^ or how about when the CFL expanded into the USA:
In 1993, the league admitted its first United States franchise, the Sacramento Gold Miners, in an attempt to broaden Canadian football's popular appeal and boost league revenues. The ultimate plan was to have a league of ten Canadian and ten American teams. Spearheading the efforts were two former World League of American Football owners, Fred Anderson and Larry J. Benson, who would each receive a franchise. While the first incarnation of Benson's team, the San Antonio Texans, would not play a single down, the Gold Miners would see action, finishing with a record of 6 wins and 12 losses, placing last in the West Division. The following year saw the addition of the Las Vegas Posse, the Shreveport Pirates, and the Baltimore CFL Colts (who were forced to change their name to the Stallions after a long legal battle). Baltimore was the most successful of the American CFL teams, finishing second in the East and becoming the first American team to play for the Grey Cup.
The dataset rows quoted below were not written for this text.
Simulation summary

The (110) surface of NbV2Mo [P4/mmm] (4.3 Å film) was studied in HSE12 (remark: doubtful: it includes the strain energy of another functional's geometry), where its surface energy γ equals 2.75 J m⁻².
Within DFT (PBEsol), a (100) slab of WMo2Al8 [C2/m] (4.5 Å film) is found to have a surface energy γ of 2.23 J m⁻².
A (11-20) slab of Ti6GaN [R-3] (11.5 Å film) was studied in DFT (r2SCAN), where its surface energy γ equals 2.33 J m⁻².
Within DFT (PBEsol), a (110) slab of Au5Ag4Zn4 [I4/m] (21.3 Å film) is found to have a surface energy γ of 1.15 J m⁻².
A (100) slab of Pb2SeTe [I4_1/amd] (9.4 Å film) was studied in DFT (PBEsol), where its surface energy γ equals 0.23 J m⁻².
Within PET-OMat-S+D3(BJ) (machine-learned potential), the (100) surface of Cu2CdGeS4 [I-42m] (10.9 Å film) is found to have a surface energy γ of 1.03 J m⁻².
A (010) slab of UAg2Tl2Se4 [C2/m] (4.2 Å film) was studied in PET-OMat-S (machine-learned potential), where its surface energy γ equals 0.32 J m⁻².
A (10-10) slab of ScIn2N3 [P-3m1] (5.6 Å film) was studied in DFT (PBEsol), where its surface energy γ equals 2.50 J m⁻².
A (11-20) slab of GaB2P2Sb [P3m1] (3.6 Å film) was studied in hybrid DFT (HSE06) (remark: doubtful: it includes the strain energy of another functional's geometry), where its surface energy γ equals 0.63 J m⁻².
A (001) slab of B1 yttrium antimonide (18.4 Å film) was studied in HSE12 (remark: doubtful: it includes the strain energy of another functional's geometry), where its surface energy γ equals 0.59 J m⁻².
A (010) slab of SrNi2ZnF8 [Cmmm] (10.5 Å film) was studied in r²SCAN+rVV10, where its surface energy γ equals 0.55 J m⁻².
The (11-20) surface of ZrAgAl [P63/mmc] (4.5 Å film) was studied in rev-vdW-DF2 (remark: doubtful: it includes the strain energy of another functional's geometry), where its surface energy γ equals 1.49 J m⁻².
{"compound": "Fe₂Ni₃Ga₃Ge₂", "space_group": "Cmcm, #63", "method": "GGA-PBE", "mean atomic volume [Å³ per atom]": 13.3}
{"compound": "Ru4SnSi3", "space_group": "R3", "method": "MACE-MPA-0 (machine-learned potential)", "mean atomic volume [Å³ per atom]": 14.4}
{"compound": "Zr4CN3", "space_group": "R-3m", "method": "GGA-PBEsol", "mean atomic volume [Å³ per atom]": 12.0}
{"compound": "Sn₃Si₅", "space_group": "R3m, #160", "method": "GGA-PBE", "mean atomic volume [Å³ per atom]": 26.0}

Simulation summary

Task: estimate the r2SCAN+rVV10, from the optical spectrum result for ThTe [Fm-3m, cubic].
Answer: intraband plasma frequency 5.30 eV

Q: What does HSE06 hybrid DFT give for π-SnSe [P213, cubic]?
A: The calculated lowest direct bandgap is 1.68 eV and the calculated band gap including spin-orbit coupling is 1.61 eV.
Experiment gives SnSe (Pnma) a smallest direct gap of 1.3 eV. Experiment gives SnSe (cubic pi-SnS type, 64 atoms per cell, P213) a band gap of 1.28 eV (nanostructure, UV-vis-NIR absorption).

Task: estimate the Boltzmann equation in r2SCAN result for ZnAlSiN3 [P21, monoclinic] (temperature: 300).
Answer: isotropic average of the lattice thermal conductivity at 300 K at the r2SCAN level 53.3 W m⁻¹ K⁻¹, average relative linewidth ⟨Γ/ω⟩ at 300 K from the r2SCAN phonon Boltzmann equation 0.53 % and wave-like tunneling fraction of the lattice thermal conductivity at 300 K from the Boltzmann transport equation with r2SCAN 0.53 %

Task: estimate the HSE06 hybrid DFT result for Li3Sr3La5O12 [Pm, monoclinic].
Answer: atomic volume 14.2 Å^3/atom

{"compound": "pristine Co(0001)", "system": "bis(cyclopentadienyl)dihydridomolybdenum adsorbed, simulation cell cross-section 0.84 nm²", "method": "r2SCAN+rVV10", "remark": "crowded by its periodic images; the adsorbed molecule has a nearly broken bond", "shortest Mo–Co distance between the molecule and the surface (Mo in the molecule, Co in the surface) [angstrom]": 2.54, "shortest C–Co distance between the molecule and the surface (C in the molecule, Co in the surface) [angstrom]": 2.06, "percentage elongation of the most stretched Mo-C bond of the adsorbate [%]": 74, "Bader charge of the adsorbate [e]": -0.72}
At the HSE06 on r2SCAN geometries level, an O atom (bonded to 1 In, 1 Ga and 1 Zn; 2.73 Å from the defect) at an O vacancy holding two H (charge +2; as one H on metal and a hydroxyl; the missing O was bonded to 3 In and 1 Zn; nearest metals In at 1.8 Å, Zn at 2.0 Å, In at 2.4 Å, In at 2.6 Å and Ga at 3.5 Å) in amorphous InGaZnO4 (remark: such values missed their lab check; a learned potential made the glass; includes a lasting rearrangement of the glass) shows a ¹⁷O quadrupole coupling C_Q (eQV_zz/h) of 4.57 MHz.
First-principles data

cubic LaIn₃ (Pm3̄m) | PBE0 | ΔHf -0.60 eV atom⁻¹; vs lab value: formation enthalpy -49.94 kcal/mol (AuCu3 type, 298 K, DTA)
monoclinic tricalcium tungstate (P2₁/c) | r²SCAN | cohesive energy 6.18 eV atom⁻¹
Calculated properties

formula & functional & result \\
\hline
cubic C (111)/orthorhombic RuP2 (010) stack & r²SCAN+rVV10 & minimum distance across the interface d_min 1.84 Å \\
cubic Rb2Se (110)/orthorhombic LiC (011) stack, coincidence cell 2 & r²SCAN+rVV10 & work of separation per unit area 0.342 J/m^2; minimum distance across the interface d_min 2.49 Å; dipole potential step across the interface -0.360 eV \\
formula; symmetry; case; functional; remark; result
TiGeO3; No. 148; -; r²SCAN+U+rVV10; -; calculated Eg (direct) 1.66 eV
Ir3HoGe7(21-31) slab; No. 167; -; r²SCAN+rVV10; perhaps lowered by a distortion; surface energy per unit area 1.56 J m⁻²
CaBaO2; No. 62; -; r2SCAN; -; calculated Eg (direct) 3.30 eV
MnFe4Ga; P3m1; (11-20) surface; r2SCAN; -; work function φ 4.46 eV
Ga7Ge2; P-31m; -; r2SCAN; -; magnetic moment per atom 0.00 μB/atom
ZnMg4O5(101) slab; No. 12; -; r2SCAN; -; surface energy per unit area 1.04 J m⁻²
Ag3RbCs2P2; No. 166; -; AMSET without the carriers' screening of phonons (r²SCAN's bands fitted to HSE06's, with spin-orbit coupling); -; "AMSET-calculated hole mobility μh at 600 K 1 cm²/Vs; AMSET-calculated p-type power factor maximized over carrier concentration at 600 K 3.5 μW/(cm K²); p-type Seebeck coefficient S (10¹⁹ cm⁻³, 600 K, AMSET) 533 μV K⁻¹; maximum p-type thermoelectric figure of merit at 600 K (assumed κL) 0.20; AMSET hole mobility along the second-best axis at 600 K 1 cm²/Vs; polar optical phonon scattering rate of holes in the pure crystal at 600 K 632.5 per ps"
InCdAgS3; No. 8; -; Boltzmann equation in r²SCAN+rVV10; -; "off-diagonal share of the lattice thermal conductivity at 300 K from r2SCAN Boltzmann transport 9.14 %; lattice thermal conductivity anisotropy ratio κ_max/κ_min at 300 K (BTE, r2SCAN) 1.75; lattice thermal conductivity along the least conductive direction at 300 K (BTE, r2SCAN) 0.86 W/(m·K); average phonon broadening relative to mode frequency at 300 K from the BTE with the r2SCAN functional 3.66 %; average κL at 300 K (BTE, r2SCAN) 1.10 W/(m·K)"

The 1995 saw the loss of the Posse and the move of the Gold Miners to San Antonio, while the Birmingham Barracudas and Memphis Mad Dogs were added. However, fan interest in Canadian football, with the possible exception of the Baltimore Stallions, was sparse at best. At the end of the year, which saw the Stallions become the first American team to win the Grey Cup, all United States teams with the exception of the Stallions and the re-launched San Antonio Texans folded because of financial difficulties. When the National Football League announced that a new team was to be added in Baltimore, the Stallions looked at the possibility of relocating to nearby Richmond, Virginia, but later moved to Montreal, becoming the Alouettes. The Texans would later fold with a similar explanation.
After three seasons that included American teams, the CFL returned to an all-Canadian format in 1996 with nine teams; however, the Ottawa Rough Riders, in existence since 1876, folded before the following season. In 2002, the league expanded back to nine teams with the creation of the Ottawa Renegades. After four seasons of financial losses, the Renegades were suspended indefinitely prior to the 2006 season; their players were absorbed by the remaining teams in a dispersal draft.